Every year, there is at least one type of litigation that takes center stage because it is either the most prevalent or it is the most talked about. In 2014, it looks like debt collector harassment litigation is at the top. This is because there have been a lot of lawsuits filed against debt collectors using unethical and illegal tactics to recover debts. While this is something that has been around for a long time, states and consumers are starting to hold debt collectors accountable for their actions.
These lawsuits are being filed throughout the Twin Cities, the entire state of Minnesota, and the country. They are being filed against financial institutions, banks, third-party debt collectors, and others because consumers are alleging that they are being harassed and sometimes for debts that don’t even belong to them.
Minnesota has been in the news regarding debt collector harassment because the state has accused a debt collector of adding illegal fees to the amount of money that they have attempted to collect from consumers.

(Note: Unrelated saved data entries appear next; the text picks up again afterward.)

Relaxed structures: amorphous SiO2/HfO2 with an oxide layer of 75% W and 25% Ti

Each slab has the added oxide between SiO2 below and HfO2 above. Learned potentials melted, quenched and relaxed it. DFT then relaxed only its middle, for up to 12 steps.

A slab (Hf24O118Si24Ti2W6), relaxed in r2SCAN:
174
Lattice="10.5 0 0 0 10.5 0 0 0 30" pbc="T T F"
O 8.124 0.929 5.041
O 9.106 3.44 5.242
O 7.974 6.078 5.185
O 0.269 1.223 5.313
O 7.489 8.835 5.258
O 5.513 0.102 5.354
Si 9.298 1.867 5.679
Si 7.098 10.354 5.703
O 2.879 0.58 5.853
O 4.642 2.486 5.946
Si 7.268 7.373 5.939
Si 8.251 4.642 5.964
O 5.643 7.14 5.978
O 1.047 9.253 6.118
Si 1.318 0.357 6.234
Si 4.408 0.924 6.238
O 6.774 4.021 6.163
O 4.247 4.987 6.2
O 2.831 7.26 6.297
Si 5.257 3.793 6.632
Si 4.265 6.544 6.62
Si 1.547 7.996 7.024
O 7.22 0.104 7.315
O 9.171 1.807 7.299
O 0.276 7.023 7.307
O 9.016 5.047 7.353
O 8.074 7.434 7.372
O 4.71 0.629 7.828
O 1.049 0.831 7.771
Si 9.333 6.546 7.927
O 5.75 8.758 8.131
O 5.366 3.629 8.245
O 4.401 6.579 8.242
O 2.059 8.61 8.431
Si 6.03 10.327 8.368
Si 10.263 1.562 8.452
O 0.2 3.073 8.819
O 2.837 3.448 8.805
Si 5.097 7.702 9.206
Si 4.31 3.538 9.469
O 9.495 6.53 9.499
Si 1.477 3.501 9.655
O 9.709 0.856 9.79
O 6.453 0.229 9.866
Si 2.443 8.735 9.975
O 1.244 5.031 10.078
O 4.039 8.566 10.076
O 6.118 7.131 10.344
O 4.509 2.221 10.39
O 1.985 10.189 10.465
O 4.305 4.771 10.563
O 1.816 7.529 10.849
O 1.669 2.422 10.857
Si 9.111 6.493 11.047
Si 1.386 6.055 11.311
O 8.402 7.911 11.324
Si 9.492 1.118 11.39
Si 6.654 0.136 11.478
Si 1.793 0.919 11.489
O 8.166 5.253 11.459
O 9.193 2.671 11.74
Si 6.826 7.765 11.691
O 8.212 0.275 11.857
Si 4.403 1.934 11.993
O 10.42 6.234 11.984
O 6.153 9.195 11.976
Si 3.894 4.805 12.148
O 0.344 0.692 12.185
O 5.811 1.226 12.316
O 2.358 5.303 12.344
O 3.145 0.973 12.378
O 4.176 3.337 12.763
Ti 8.689 4.063 12.754
O 4.674 5.888 13.011
O 6.9 7.014 13.123
O 7.253 3.787 13.723
O 0.718 9.084 13.904
O 9.935 4.151 14.219
Ti 5.685 6.49 14.348
O 4.542 7.83 14.993
O 5.604 2.067 15.203
O 5.794 5.016 15.431
O 9.663 7.323 15.41
W 0.505 8.553 15.494
W 6.663 3.329 15.579
O 8.347 2.619 15.748
O 7.065 7.447 15.739
O 3.608 10.382 15.678
O 0.686 2.221 16.036
W 10.099 3.684 15.98
O 2.114 7.873 15.966
W 3.859 8.844 16.329
O 0.216 10.022 16.538
O 0.612 4.925 16.607
O 8.503 5.109 16.551
W 8.288 6.855 16.814
O 5.39 8.939 17.353
O 6.389 3.401 17.483
Hf 0.268 1.161 17.759
O 9.494 7.939 17.803
O 9.652 2.923 17.889
O 2.88 8.969 18.021
O 7.211 6.928 18.378
O 9.344 0.487 18.979
Hf 6.104 8.478 19.207
O 1.23 2.267 19.288
Hf 6.11 3.597 19.361
O 4.238 7.482 19.436
O 1.203 10.197 19.352
O 4.429 2.316 19.45
O 4.423 4.813 19.451
Hf 9.89 8.934 19.458
O 8.058 4.498 19.619
O 1.077 4.811 19.616
O 1.182 7.76 19.595
Hf 9.906 3.608 19.747
O 7.83 9.317 19.748
O 4.504 9.908 19.743
W 2.819 8.73 19.835
Hf 2.824 3.492 19.925
O 6.669 1.932 20.442
O 9.547 7.246 20.71
Hf 8.103 0.556 20.875
O 6.301 7.233 20.9
Hf 1.022 0.935 20.995
Hf 4.735 0.946 20.955
O 9.738 2.087 21.045
Hf 7.946 6.005 20.987
Hf 4.528 6.12 21
Hf 0.938 6.25 21.006
O 2.784 2.019 21.319
O 2.791 7.349 21.297
O 6.192 4.736 21.421
O 2.639 9.927 21.373
O 9.908 9.987 21.425
O 2.815 4.791 21.49
O 9.806 4.873 21.493
O 6.299 10.197 21.547
O 1.035 0.685 23.103
O 4.535 0.692 23.1
O 8.035 0.693 23.102
O 1.038 5.935 23.107
O 4.535 5.944 23.105
O 8.034 5.945 23.107
O 1.037 3.41 23.298
O 4.536 3.418 23.301
O 8.039 3.419 23.295
O 1.035 8.659 23.288
O 4.536 8.666 23.302
O 8.034 8.666 23.3
Hf 2.785 4.531 23.59
Hf 6.287 4.535 23.586
Hf 9.789 4.533 23.589
Hf 2.784 9.78 23.581
Hf 6.285 9.783 23.587
Hf 9.786 9.782 23.583
Hf 1.035 1.942 24.688
Hf 4.534 1.945 24.686
Hf 8.036 1.949 24.684
Hf 1.036 7.197 24.687
Hf 4.535 7.195 24.691
Hf 8.035 7.198 24.692
O 2.784 0.65 25.054
O 6.282 0.655 25.057
O 9.784 0.652 25.055
O 2.783 3.092 25.118
O 6.288 3.095 25.11
O 9.786 3.094 25.115
O 2.788 5.902 25.061
O 6.284 5.904 25.059
O 9.786 5.904 25.06
O 2.78 8.344 25.113
O 6.286 8.346 25.119
O 9.789 8.347 25.111

A slab (Hf24O118Si24Ti2W6), relaxed in r2SCAN:
174
Lattice="10.5 0 0 0 10.5 0 0 0 30" pbc="T T F"
O 7.371 4.934 5.205
O 4.651 5.591 5.177
O 9.384 2.866 5.447
O 2.756 3.813 5.413
O 6.246 7.569 5.391
O 1.428 1.684 5.452
O 9.777 0.232 5.716
Si 6.162 5.963 5.694
O 4.251 1.66 5.879
Si 10.389 1.69 6.02
Si 8.045 3.649 6.033
Si 3.29 5.213 5.995
O 2.093 6.323 6.008
O 6.211 10.37 6.018
Si 2.782 2.344 6.101
O 6.855 2.518 6.056
O 8.3 8.687 6.165
Si 6.706 8.83 6.337
O 0.492 8.458 6.355
Si 5.757 1.38 6.492
Si 9.676 9.382 6.6
Si 1.117 7.121 7.046
O 6.214 5.723 7.299
O 8.59 4.231 7.473
O 3.717 4.89 7.526
O 10.267 6.33 7.532
O 10.495 1.789 7.652
O 2.528 2.356 7.719
O 6.161 8.542 7.834
O 5.701 1.542 8.105
O 9.468 9.701 8.171
O 0.676 4.146 8.337
Si 9.78 4.975 8.298
Si 5.046 5.304 8.331
O 2.06 7.514 8.317
Si 1.121 2.605 8.493
Si 5.237 8.251 9.128
O 5.457 3.997 9.213
O 4.867 6.655 9.236
O 3.821 9.087 9.165
Si 5.779 2.416 9.441
Si 2.293 8.584 9.508
O 1.009 9.608 9.639
Si 9.876 9.855 9.706
O 9.525 5.371 9.85
O 1.409 2.187 10.028
O 7.271 2.232 9.997
O 9.507 0.826 10.253
O 6.175 8.758 10.341
O 4.763 1.667 10.432
O 8.917 8.869 10.595
Si 8.505 1.887 10.952
O 2.345 8.049 11.056
O 9.309 3.228 11.169
Si 9.996 4.668 11.255
Si 7.472 8.505 11.276
O 1.087 4.309 11.479
Si 1.568 2.752 11.553
O 7.522 6.954 11.66
Si 4.155 1.258 11.852
O 3.396 10.321 11.862
O 3.066 2.446 12.127
Si 2.392 9.122 12.271
O 8.002 1.321 12.379
O 9.463 5.522 12.503
O 0.599 1.921 12.575
O 7.146 9.414 12.605
O 0.947 9.819 12.61
O 5.394 1.048 12.899
O 7.218 4.054 12.909
Si 6.884 0.432 13.099
W 7.628 5.703 13.103
O 5.757 6.218 13.327
Si 0.706 0.643 13.519
O 2.823 8.305 13.612
O 2.102 0.805 14.456
O 1.803 4.157 14.626
O 7.154 0.429 14.739
O 10.085 0.567 14.685
O 8 6.086 14.813
Ti 5.068 6.436 14.95
O 0.44 8.606 15.027
O 3.224 6.232 15.219
W 2.03 7.827 15.281
O 5.856 7.828 15.725
O 5.473 2.383 15.931
W 2.044 4.741 16.222
O 5.78 5.303 16.185
Hf 9.611 9.751 16.186
W 1.849 1.095 16.262
O 1.155 6.452 16.264
W 6.567 1.048 16.416
O 2.789 8.88 16.387
O 1.318 2.734 16.535
O 8.807 8.067 16.569
Hf 7.325 6.844 16.702
O 3.404 1 16.941
O 3.578 4.254 16.985
O 5.497 10.425 17.246
O 0.7 0.035 17.257
O 8.15 0.137 17.264
Hf 5.771 3.76 17.542
O 7.264 2.35 17.562
O 7.88 5.078 17.59
O 0.898 4.713 17.91
O 4.752 2.542 18.817
O 6.79 7.082 18.797
Hf 4.244 0.386 19.02
O 9.793 6.721 19.078
O 2.635 9.482 19.085
O 2.432 1.491 19.213
O 9.836 1.494 19.212
O 9.738 9.442 19.161
Ti 7.892 5.467 19.346
O 2.221 6.566 19.265
Hf 8.151 0.3 19.397
W 0.699 5.55 19.493
Hf 0.965 0.053 19.56
O 6.23 0.723 19.601
O 6.605 4.196 19.582
O 9.387 4.474 19.961
O 4.712 9.117 20.175
O 1.198 3.981 20.503
Hf 5.914 2.562 20.633
Hf 6.178 7.844 20.64
Hf 2.878 8.041 20.565
Hf 9.868 2.717 20.744
Hf 2.85 2.769 20.75
Hf 9.629 8.051 20.681
O 7.805 9.198 20.704
O 0.986 9.036 20.948
O 8.011 1.764 21.045
O 4.268 1.231 21.12
O 4.404 3.835 21.082
O 7.928 6.587 21.106
O 0.917 1.391 21.225
O 0.652 6.498 21.207
O 4.445 6.809 21.16
O 2.655 2.545 22.814
O 6.149 2.543 22.808
O 9.658 2.546 22.806
O 2.655 7.793 22.81
O 6.152 7.794 22.81
O 9.656 7.797 22.807
O 2.655 0.02 23.002
O 6.151 0.022 23.006
O 9.655 0.026 23.002
O 2.653 5.271 23.003
O 6.15 5.273 22.999
O 9.652 5.274 23
Hf 0.906 1.142 23.294
Hf 4.402 1.141 23.299
Hf 7.903 1.14 23.293
Hf 0.902 6.391 23.293
Hf 4.401 6.392 23.295
Hf 7.901 6.391 23.293
Hf 2.652 3.807 24.395
Hf 6.151 3.806 24.389
Hf 9.652 3.805 24.388
Hf 2.653 9.056 24.393
Hf 6.152 9.055 24.394
Hf 9.654 9.058 24.39
O 0.903 2.517 24.765
O 4.404 2.518 24.768
O 7.903 2.516 24.759
O 0.9 4.958 24.819
O 4.402 4.959 24.821
O 7.899 4.956 24.815
O 0.903 7.768 24.762
O 4.402 7.766 24.765
O 7.904 7.767 24.762
O 0.903 10.209 24.819
O 4.401 10.208 24.826
O 7.903 10.207 24.819

A slab (Hf24O118Si24Ti2W6), relaxed in r2SCAN:
174
Lattice="10.5 0 0 0 10.5 0 0 0 31" pbc="T T F"
O 0.847 8.879 5.496
O 0.932 1.259 5.712
O 0.265 6.257 5.823
O 2.784 7.264 5.839
Si 1.23 7.497 6.267
Si 0.783 10.255 6.347
O 1.045 3.868 6.417
O 5.348 8.243 6.449
O 8.918 4.305 6.485
O 4.71 5.647 6.576
Si 10.377 4.962 6.73
Si 4.135 7.156 6.696
Si 1.398 2.364 6.841
O 9.794 10.191 6.944
O 8.168 1.87 7.067
O 2.973 2.084 7.143
O 4.761 0.127 7.233
O 6.418 3.913 7.263
Si 7.937 3.423 7.44
O 7.31 9.97 7.448
O 2.071 10.156 7.366
Si 5.804 9.42 7.517
Si 8.584 0.428 7.691
Si 3.33 0.616 7.772
Si 5.347 4.935 7.892
O 1.03 7.616 7.896
O 0.608 2.029 8.222
O 10.328 5.417 8.292
O 3.703 7.353 8.254
O 4.253 4.157 8.801
O 5.888 6.121 8.914
O 8.192 3.64 9.014
O 5.713 8.797 9.021
Si 0.256 6.779 9.061
O 9.165 0.664 9.213
Si 4.938 7.411 9.311
O 3.46 0.611 9.38
Si 10.485 1.484 9.604
O 9.593 7.588 9.944
O 2.531 2.81 10.217
O 1.476 6.471 10.156
Si 3.867 3.714 10.318
O 1.073 0.583 10.366
Si 8.668 3.447 10.522
Si 2.54 1.232 10.559
O 10.086 2.684 10.585
O 4.174 7.289 10.667
O 5.029 2.833 11.032
O 8.907 4.906 11.12
Si 2.824 6.46 11.051
O 3.41 4.966 11.223
O 7.598 2.611 11.358
Si 9.096 8.165 11.45
O 7.621 8.956 11.52
Si 6.188 2.191 11.999
O 6.154 0.579 12.053
O 10.348 8.94 12.136
O 2.867 1.145 12.158
O 8.831 6.996 12.523
O 2.608 7.216 12.458
O 4.888 8.925 12.47
Si 6.402 9.545 12.474
Si 8.711 5.42 12.633
O 7.25 5.03 13.149
O 1.64 3.559 13.298
Si 3.669 8.193 13.291
O 6.046 2.751 13.497
O 9.891 4.822 13.56
O 0.676 0.485 13.7
W 1.963 1.837 13.693
Ti 0.687 8.914 13.789
O 2.569 9.174 13.955
O 6.866 9.299 14.063
O 8.637 1.163 14.259
Si 6.653 4.037 14.29
O 4.494 7.269 14.339
O 0.696 7.011 14.387
W 0.987 5.238 14.478
O 2.841 5.337 14.583
O 5.379 4.796 14.926
O 3.114 1.72 14.967
Si 4.245 5.893 15.14
O 10.004 9.387 15.062
O 0.608 2.304 15.202
W 9.85 0.791 15.402
O 7.775 3.777 15.38
W 6.65 9.474 15.888
O 5.761 0.506 15.983
O 0.666 4.758 16.08
O 7.579 7.711 16.576
O 5.244 8.64 16.642
O 0.985 0.339 16.699
O 4.238 6.118 16.74
O 8.164 10.185 16.674
O 9.239 1.873 16.849
Hf 1.803 2.295 17.003
O 3.253 3.584 16.996
O 6.014 2.874 17.142
Hf 7.987 3.745 17.366
O 9.012 5.52 17.557
Ti 5.087 1.39 17.729
O 2.482 8.311 17.654
O 3.251 0.888 17.754
Hf 4.765 4.381 17.965
O 6.636 5.239 18.005
Hf 4.265 7.649 18.149
W 7.928 6.881 18.153
Hf 1.794 9.98 18.327
Hf 8.406 0.719 18.544
O 6.247 0.32 18.619
O 1.084 2.389 18.848
O 10.202 10.407 18.928
O 8.188 2.579 19.006
O 6.341 7.788 18.966
O 9.057 7.969 18.962
O 4.666 2.682 19.19
O 4.126 5.864 19.291
O 4.126 9.251 19.537
O 0.526 5.826 19.643
O 8.334 5.776 20.173
O 1.462 9.288 20.242
O 8.032 10.061 20.346
Hf 6.116 9.387 20.372
Hf 1.088 2.359 20.805
Hf 9.965 9.478 20.753
W 9.917 5.799 20.936
O 2.674 1.102 20.966
O 2.609 3.759 21.049
Hf 4.297 2.301 21.117
Hf 3.578 5.502 21.198
Hf 3.17 9.095 21.323
O 2.657 7.258 21.43
O 5.312 0.52 21.474
O 0.052 0.73 21.563
O 10.455 4.088 21.551
O 5.113 4.17 21.592
O 10.236 7.56 21.572
O 5.275 8.019 21.563
O 4.021 2.38 23.221
O 9.268 2.378 23.218
O 4.016 5.872 23.223
O 9.265 5.872 23.225
O 4.019 9.371 23.224
O 9.268 9.369 23.223
O 1.294 2.374 23.418
O 6.545 2.373 23.413
O 1.291 5.873 23.426
O 6.543 5.872 23.42
O 1.294 9.371 23.421
O 6.544 9.372 23.418
Hf 0.182 0.623 23.705
Hf 5.432 0.623 23.707
Hf 0.179 4.123 23.71
Hf 5.428 4.122 23.706
Hf 0.179 7.622 23.713
Hf 5.429 7.62 23.707
Hf 2.766 2.374 24.805
Hf 8.016 2.374 24.802
Hf 2.765 5.871 24.81
Hf 8.014 5.871 24.808
Hf 2.765 9.371 24.808
Hf 8.014 9.371 24.806
O 1.619 0.624 25.231
O 4.059 0.625 25.177
O 6.869 0.625 25.231
O 9.308 0.625 25.172
O 1.616 4.121 25.237
O 4.057 4.122 25.18
O 6.866 4.121 25.231
O 9.307 4.122 25.182
O 1.616 7.625 25.241
O 4.056 7.622 25.178
O 6.866 7.623 25.234
O 9.306 7.623 25.183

It was reported that the Minnesota-based debt collector was attempting to collect money on old bank overdrafts and bank fees that were owed to U.S. Bank and Wells Fargo, but the contracts that the consumers had with those banks did not allow interest to be charged on the overdraft fees. The debt collector allegedly added nearly 22 percent interest on the dollar amounts that were owed. Under Minnesota law, unless the customer has signed a document that authorizes the higher interest rate to be charged, the interest rates are capped at six percent.
In a statement from the state, it was said that companies have the right to collect debt that is legitimate, but they should not charge people for interest and fees that they do not owe or try to get the courts to award judgments against individuals for interest that they do not owe.
In the meantime, there are some rather large and well-known financial institutions facing lawsuits regarding their debt collection practices. JP Morgan Chase is among the large institutions with lawsuits against them. The Mississippi Attorney General has alleged that the company illegally targeted consumers in Mississippi for late credit card debt that the consumers either already paid or did not owe at all. When consumers had paid in full, the bank allegedly harassed those individuals, stating that they did not pay. Not long after, California also filed a lawsuit against the bank for the same exact reason.
If a creditor is found to have harassed a debtor, they can be subject to fines and even restitution to the debtor that was harassed. The Fair Debt Collection Practices Act is in place to protect consumers and hold debt collectors accountable when they do harass debtors. Violation of this law that is designed specifically for the fair treatment of consumers definitely puts a debt collector on the radar after they have violated it once.